Tuning spike-like morphologies in silicon by sustainable fs-laser processing in air for enhanced light absorption

Abstract

In this work, we demonstrate that ultrafast laser processing (1030 nm, 290 fs) of silicon in ambient air strongly improves the material's performance in terms of absorption, both in the visible and near infrared spectral range, which paves the way for further studies on increasing the sub-bandgap absorption after texturing, suggesting the material developed as a sustainable substitute for black silicon processed in greenhouse gases atmospheres. Our approach is based on the fabrication of spike-like morphologies in ambient air and the subsequent annealing of the material by pulsed laser melting or rapid thermal annealing to recover its crystalline phase.

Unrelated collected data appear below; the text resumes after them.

First-principles data

compound, space group, case, method, remark, result, experiment
cubic Si7C, "P-43m, #215", -1.6% biaxial strain in the (111) plane, Tersoff (force field), -, strain energy Es 6.858 meV per atom; ⟨σ∥⟩ (tension positive) -4.102 GPa, -
orthorhombic InB2As3, "Cmc21, #36", at 16 GPa, MACE-MPA-0 (machine-learned potential), -, volume per atom 16 A^3/atom, -
orthorhombic Cd2SrS3, "Cmmm, #65", -, revPBE, -, average DOS within approximately ±0.2 eV of the Fermi level 0.114 states/eV per atom, -
monoclinic Cd4SSeTe2, "Pm, #6", -, DFT (LDA), doubtful: it includes the strain energy of another functional's geometry, ΔHf -0.3 eV atom⁻¹, -
orthorhombic AlGaInP3, "Imm2, #44", -, DFT-PBEsol, -, bulk modulus B0 79 GPa, -
monoclinic Al4P2AsSb, "Cm, #8", -, DFT-PBE, -, calculated Eg 0.9 eV, -
bcc Fe, -, started as bcc, DFT (LDA), -, average DOS within approximately ±0.2 eV of the Fermi level 0.975 states/eV per atom; mean carrier speed at the Fermi energy 3.970 10⁵ m/s; spin polarization near the Fermi level 44.96 %; maximum site-projected spin moment 2.196 μ_B, "ordered moment = 2.18 μB (for Fe, spin moment, 3d plus 4s, neutron diffraction)"
VPt2Si3, Pmc21, +3% biaxial strain in the (001) plane, DFT-r2SCAN, -, largest Si–ligand distance in the first coordination shell 3.074 Å; strain perpendicular to the (001) plane -1.766 %, -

In particular, the influence of three main processing parameters (fluence, pulse number and repetition rate) on the properties of the spike-like structures has been investigated, each of them revealing the possibility of a direct control on the size, shape and period of the spikes, and achieving a total tuning range of the period from 4 mu m to 14 mu m for a single laser wavelength. Macroscopic areas have been fabricated using short processing times, yielding absorption values A > 94% over the UV-VIS-NIR spectral range (250 nm - 1100 nm) without hyperdoping, and A >= 20% for longer wavelengths up to 2500 nm, while preserving the electrical performance of pristine silicon.